Roaming Charges Are Going Down

Holiday-goers are in for a treat this summer. The European Union has just approved a cap on roaming charges that will progressively put international calls and messages at nearly the same price as domestic ones. Mobile companies are displeased.

The European Parliament and Member States have reached an agreement to lower the maximum cap for roaming charges within the European Union. The new maximum values will replace the roaming charges set by the EU in 2007 which were due to expire in June.

2007 was the first time roaming charges were regulated after much angered protests by consumers that they were being greatly ripped off by the high prices telecommunications companies charged for calls and messages sent from abroad. In the period from 2007 until now it is estimated that call charges from abroad were lowered by 75% which is quite a reflection of the changes in this sector.

However, the European Commission deemed it was not enough. There was criticism that telecoms tended to concentrate their prices at the higher end of the charge-spectrum with no intention of lowering their prices further.
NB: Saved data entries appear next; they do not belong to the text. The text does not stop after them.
Simulation summary

Crystal; Space group; Theory; Remark; Result
Mg₂Cd₅Zn₂S₉ (103̄) surface; C2, No. 5; r2SCAN+rVV10; -; E_surf 0.64 J/m^2
GaVO₂; R3̄m, No. 166; r2SCAN; -; "density 5.64 g cm⁻³; energy relative to the most stable decomposition products 146 meV/atom; cohesive energy 5.27 eV per atom; density of states at the Fermi level 0.25 per eV per atom"
BiSb₃₁O₄₈; P1, No. 1; r2SCANh; -; ΔE_f -1.38 eV per atom
Sb₄TeSe₅; P2₁/c, No. 14; HSE06; -; "calculated minimum direct band gap 1.42 eV; calculated E_gap with SO coupling 1.19 eV"
Ba₂MgAl₅Si₂; P4̄m2, No. 115; r2SCAN; -; ΔE_f -0.32 eV per atom
SrBiAlTiO₆; R3, No. 146; HSE06; -; "calculated minimum direct band gap 4.72 eV; calculated E_gap with SO coupling 4.27 eV"
Mn₂Ga₃Se₆; C2/m, No. 12; HSE06; -; calculated E_g 1.59 eV
Cu₂MgSnSe₄ (101) surface; I4̄, No. 82; r2SCAN; -; E_surf 0.44 J/m^2
Ba₄Zn₂O (001) surface; P4/mmm, No. 123; r2SCAN; on the BaO side of (001), N next to Ba, H to Ba and O; "r2SCAN activation energy for dissociation of adsorbed NH₃ 0.13 eV; r2SCAN transition-state energy for NH₃ dissociation -0.44 eV"
Ni₃GaSb; P6̄m2, No. 187; r2SCAN+rVV10; -; atomic volume 13.7 A^3/atom
Ti₃SnO (111) surface; Pm3̄m, No. 221; r2SCAN+rVV10; -; E_surf 1.45 J/m^2
In₂SnO₄; Fd3̄m, No. 227; r2SCAN; -; "shear modulus of elasticity 11 GPa; Young's modulus 33 GPa"
Al18AsN17; Fmm2; r2SCAN; -; "shear modulus of elasticity 120 GPa; Young's modulus 299 GPa"
Sr₇Al₂Se₉; P312, No. 149; r2SCAN+rVV10; -; "density 4.12 g cm⁻³; energy relative to the most stable decomposition products 85 meV/atom; cohesive energy 4.49 eV per atom"
Rb₄Bi₂Si₂O₇(CO₃)₂; C2, No. 5; r2SCAN+rVV10; -; atomic volume 15.3 A^3/atom
Pb₂ZnNiO₆; R3, No. 146; r2SCAN+U; -; magnetic moment 0.00 μ_B/atom
Ir₉O; Cmcm, No. 63; r2SCAN; -; "density 20.41 g cm⁻³; energy relative to the most stable decomposition products 208 meV/atom; cohesive energy 6.63 eV per atom; density of states at the Fermi level 0.95 per eV per atom"
Mn₄GaAl₅; C2/m, No. 12; r2SCAN; -; incompressibility 92 GPa
KB₃CN₂; Cmcm, No. 63; r2SCAN; -; ΔE_f -0.92 eV per atom
Sr₇CuPd₈F₄₈; P1̄, No. 2; HSE06; -; "density 3.91 g cm⁻³; energy relative to the most stable decomposition products 0 meV/atom"
WPd₁₂ (110) surface; Im3̄, No. 204; RPBE; -; "RPBE ΔE_ads(*O) 0.59 eV; ΔE_ads(CO) at the RPBE level -1.48 eV; relative adsorption energy E_ad(O) − E_ad(CO) at the RPBE level 2.07 eV"
Pb₂Sc₇N₆; P6₃/mmc, No. 194; r2SCAN+rVV10; -; atomic volume 14.2 A^3/atom
Y₅Th₂Sc₂; Cmcm, No. 63; r2SCAN+rVV10; the magnetic order is undecided; "maximum local magnetic moment 0.19 μB; μ_0M_s 0.06 T; Fermi-level spin polarization magnitude 4 %; energy of the lowest non-ferromagnetic order relative to the ferromagnetic state -1 meV per magnetic atom"
Hf₅Ta₂N₁₀; C2/m, No. 12; r2SCAN; -; magnetic moment 0.00 μ_B/atom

Consumers complained that they continued to pay much higher prices abroad than domestically and many admitted being afraid to use their phones abroad for Internet services such as checking their e-mail. In fact, the new applications for phones such as Internet browsing, e-mail and Facebook checking were developed fairly recently and have grown exponentially in the last few years. They were not broadly considered in 2007 when the EU set its first roaming charges cap. Five years later and at the end of this roaming charges regulation, a new focus has been given to data and Internet use.

The rates will drop from the 1 July from 35 cents (plus tax) to 29 for a call and from 11 cents to 9 for text messages. In 2014 charges will be further reduced to a maximum of 19 cents for calls and 6 cents for text messages. Data is also contemplated in this regulation: 70 cents per megabyte to download data or browse the internet while travelling abroad, charged per kilobyte used. The aim is to reach parity between domestic and international costs by 2015. From 2014, costumers will be able to choose their roaming provider, having then the opportunity to shop around for the most competitive prices.

Some telecommunication companies are very angered by these reductions in the roaming charges cap. They claim that it cripples competition and makes these services unprofitable. Companies like Vodafone fear that they will have to charge more for other services. The prices should be determined by competition, not regulated by the EU, they argue. But MEPs retort that nothing had changed before the first cap on roaming charges was introduced in 2007. The fact that companies will now have to compete for international costumers like they do for domestic ones means an extra healthy dose of competition, add some MEPs.